IT IS INEVITABLE that as India becomes the preferred destination for the award of business process outsourcing (BPO) contracts by firms in the United States and the United Kingdom, it has to cope with a backlash in those countries. The clause in a spending bill passed by the U.S. Congress and now awaiting President George Bush's approval prohibits the outsourcing of Federal Government contracts to India. This protectionist move is not the first of its kind. In a little over a year since the New Jersey legislature first discussed such a ban, a number of State legislative bodies in the U.S. have considered imposing controls on outsourcing to India and at least one State has rescinded a contract awarded to an Indian company. To point to the insignificance of U.S. Government business in India's information technology exports (less than two per cent of annual earnings) or to suggest that all these legislative moves are merely "election-year" events is to miss the force of the rising tide of opposition in the U.S. and in the U.K. as well.

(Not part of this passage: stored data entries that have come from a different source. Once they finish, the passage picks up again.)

With PBEsol, we obtain for Ta3AsTe3 (P63/m) a calculated band gap of 0.00 eV.
With r2SCAN, we obtain for Rh5Pt4 (I4/mmm, tetragonal) a volume of 14.5 A^3/atom.
With r2SCANh, we obtain for Lu6In5SbO18 (P1, triclinic) a total magnetic moment per atom of 0.00 μB/atom.
Calculations on the (11-22) surface of AcAu4Zn6 (P-6m2, hexagonal) with r2SCAN yield an E_vac − E_F of 3.70 eV.
With PBEsol, we obtain for NiRh3 (I4/mmm) (remark: the magnetic order is undecided) a total magnetic moment per atom of 0.18 μB/atom.
Calculations on a helium interstitial (He_i) in Ta3Al2C (P4_132, cubic) with r2SCAN yield a binding energy of a single interstitial He atom of -4.37 eV, a relaxation volume of one He interstitial of 5.8 Å3 and a total magnetic moment of the cell with one extra He atom relative to the pristine cell of 0.00 μB.
With band alignment (HSE06, as a correction to r2SCAN+rVV10), we obtain for the (001) surface of Ba2CaTi3O9 (P4/mmm, tetragonal) (remark: from the mean of two faces 3.3 eV apart; about 1.8 eV less on a face of like energy; the crystal distorts in a learned potential) a HSE06 conduction band offset relative to GaAs for the most stable surface of 1.91 eV.
Calculations on arsenic(III) selenide (Pnma, orthorhombic) with HSE06+D3 yield a ΔH_f of -0.10 eV atom⁻¹. Measurements on As2Se3 (P21/c) find a formation enthalpy of -85.9 kJ/mol (at 298 K, by fluorine combustion calorimetry).
Calculations on the (210) surface of Zr3Zn2O (P4_132, cubic) with r2SCAN yield an E_surf of 1.76 J m⁻².
Calculations on Fe7RhSe16 (R-3, rhombohedral) with r2SCAN yield a volume of 16.2 A^3/atom.
Calculations on SrWN3 (P1, triclinic) with DD-RSH-CAM with spin-orbit coupling yield a calculated energy by which the lowest direct gap exceeds the band gap with the DD-RSH-CAM functional of 0.29 eV.
Calculations on the (100) surface of rock-salt tantalum(IV) carbide (Fm-3m, cubic) with r2SCAN yield a ΔE_F* (r2SCAN) of -1.666 eV.
Calculations on Sm5Zn4In (P4/mmm, tetragonal) with r2SCAN yield a volumetric mass density of 7.63 g/cm^3, an energy above the convex hull of competing phases of 4 meV per atom and a N(E_F) of 0.83 per eV per atom.
Calculations on the (11-20) surface of Ba6SrZr(BO3)6 (R-3, rhombohedral) with band alignment in G0W0 (on r2SCAN's bands) (remark: about 1.2 eV more on a face of like energy) yield an E_vac − E_VBM (G0W0, lowest-energy surface) of 5.57 eV and an EA (G0W0, most stable surface) of -1.49 eV.
With r2SCAN, we obtain for antiperovskite Ca3SnO a K_0 of 60 GPa.
With QSGW, we obtain for Ca2Ni3O8 (C2/m, monoclinic) a smallest direct gap from quasiparticle self-consistent GW of 3.08 eV.
With r2SCAN, we obtain for the (0001) surface of CsCeS2 (R-3m, rhombohedral) an E_surf of 0.40 J m⁻².
With r2SCAN, we obtain for Ti4TaGe3 (I4/mcm, tetragonal) a K_0 of 151 GPa.
With the study of a defect in HSE06 (in r2SCAN's lattice), we obtain for a ruthenium-for-magnesium substitution (Ru_Mg) in calcium magnesium orthosilicate olivine a HSE06 donor charge transition level below the conduction band minimum of 3.17 eV, a defect acceptor ionization energy E_A − E_V calculated with HSE06 of 5.91 eV and a min(E_T − E_V, E_C − E_T) for the deepest defect level in HSE06 of 3.17 eV.
With r2SCAN, against HSE06's band edges, we obtain for a fluorine-for-oxygen substitution (F_O) in lanthanum gallium garnet (Ia-3d, cubic) a donor ionization energy ΔE_D from the conduction band edge of 0.21 eV and a depth of the defect's deepest level from the nearer band edge of 0.21 eV.
Calculations on the (01-12) surface of Au8Zn2Sb (R-3c, rhombohedral) with r2SCAN (remark: perhaps lowered by a distortion) yield an E_surf of 0.67 J m⁻².
With r2SCAN, we obtain for Rb3TlO3 (P2_1/c, monoclinic) a shear modulus G of 10 GPa and a Young's modulus E of 28 GPa.
Calculations on a neutral tin-site vacancy (V_Sn) in Pd7Sn4 (P3_121, trigonal) with r2SCAN yield a M_tot(with vacancy) − M_tot(pristine) of 0.00 μB.
With r2SCAN+rVV10, we obtain for the (111) surface of PtTe (P4_2/m, tetragonal) an E_vac − E_F of 4.80 eV.
Calculations on Na2AgF4 (P21/c) with r2SCAN yield a highest magnetic moment on any atom of 0.56 μB, a magnetization of 0.00 T and a lowest energy among non-FM spin configurations, referenced to FM of -1 meV per magnetic atom.
With r2SCAN+rVV10, we obtain for SrEu7Er8Te16 (R-3m) a volume of 30.6 A^3/atom.
With r2SCAN+rVV10, we obtain for lanthanum oxyselenide (P-3m1, trigonal) a K_0 of 101 GPa.
Calculations on 1T-MoS2 (P-3m1) with optB86b-vdW yield an energy barrier for interlayer sliding of 2.62 meV/Å² and an interlayer sliding barrier (at the harder gap if there are two) of 2.62 meV/Å².
Calculations on GdFeNi4 (P-6m2) with r2SCAN yield a ΔH_f of -0.21 eV atom⁻¹.
With r2SCAN, we obtain for Pr3DyO6 (R-3, rhombohedral) a ΔH_f of -3.67 eV atom⁻¹.
With r2SCAN+U, we obtain for LiMg6NiO8 (I4/mmm, tetragonal) a total magnetic moment per atom of 0.06 μB/atom.
With r2SCAN, we obtain for dilithium cuprate (Immm, orthorhombic) a volumetric mass density of 3.75 g/cm^3 and a cohesion energy of 4.10 eV atom⁻¹. As measured, Li2CuO2 (Immm) has a density of 3.68 g/cm³ (single crystal, X-ray diffraction).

The BPO backlash is similar to what took place in the U.S. and west Europe during the 1980s and 1990s in protectionist revolt against the relocation of manufacturing jobs to South-East Asia and China. Workers fearing a loss of employment lobbied hard with their governments to place domestic and international restrictions on job relocation. The shift in manufacturing could not be halted, but domestic groups did succeed in slowing the process by embarrassing multinationals and Asian governments with public campaigns on the working conditions of labour. The opposition to BPO will take different forms. It is also likely to be more forceful than what was witnessed before. The campaigns have already begun to argue that there has been a deterioration in the quality of services that have been outsourced; they have, among other things, targeted the "fake personalities" in some activities like call centres where Indian staff develop foreign persona. The resistance to outsourcing will be deeper because the jobs under threat this time are those being performed by skilled and well-paid men and women who can expect a greater hearing in the legislature. Besides, with "jobless growth" continuing to characterise the ongoing economic recovery in the U.S., the loss of jobs that outsourcing could entail cannot be accepted easily. Controls on government contracts are being discussed today. It will not be long before there are pressures to legislate for some form of restriction against private BPO contracts as well.

It is in the logic of globalisation that the gains for some will translate into losses for others. If India wants to establish itself as the BPO destination of choice, then it must learn to cope with the backlash by playing hardball. Indian companies can weaken the resistance by establishing their credentials on quality. At present while Indian subsidiaries of foreign companies have demonstrated a measure of quality of service, this is not yet true of all Indian firms whose sole selling point is low cost. The Government could also consider negotiating international agreements that would prevent the U.S. and the U.K. from legislating against outsourcing. That would, of course, involve a cost in the form of conceding greater market access to foreign firms in a number of areas. Finally, while the predictions are of large-scale job losses in the U.S. with an unfettered growth of outsourcing, there are no accurate estimates available of the dislocation that has already taken place. The Indian BPO companies could expect a better hearing if they can demonstrate that the true loss of employment is nothing like what has been made out.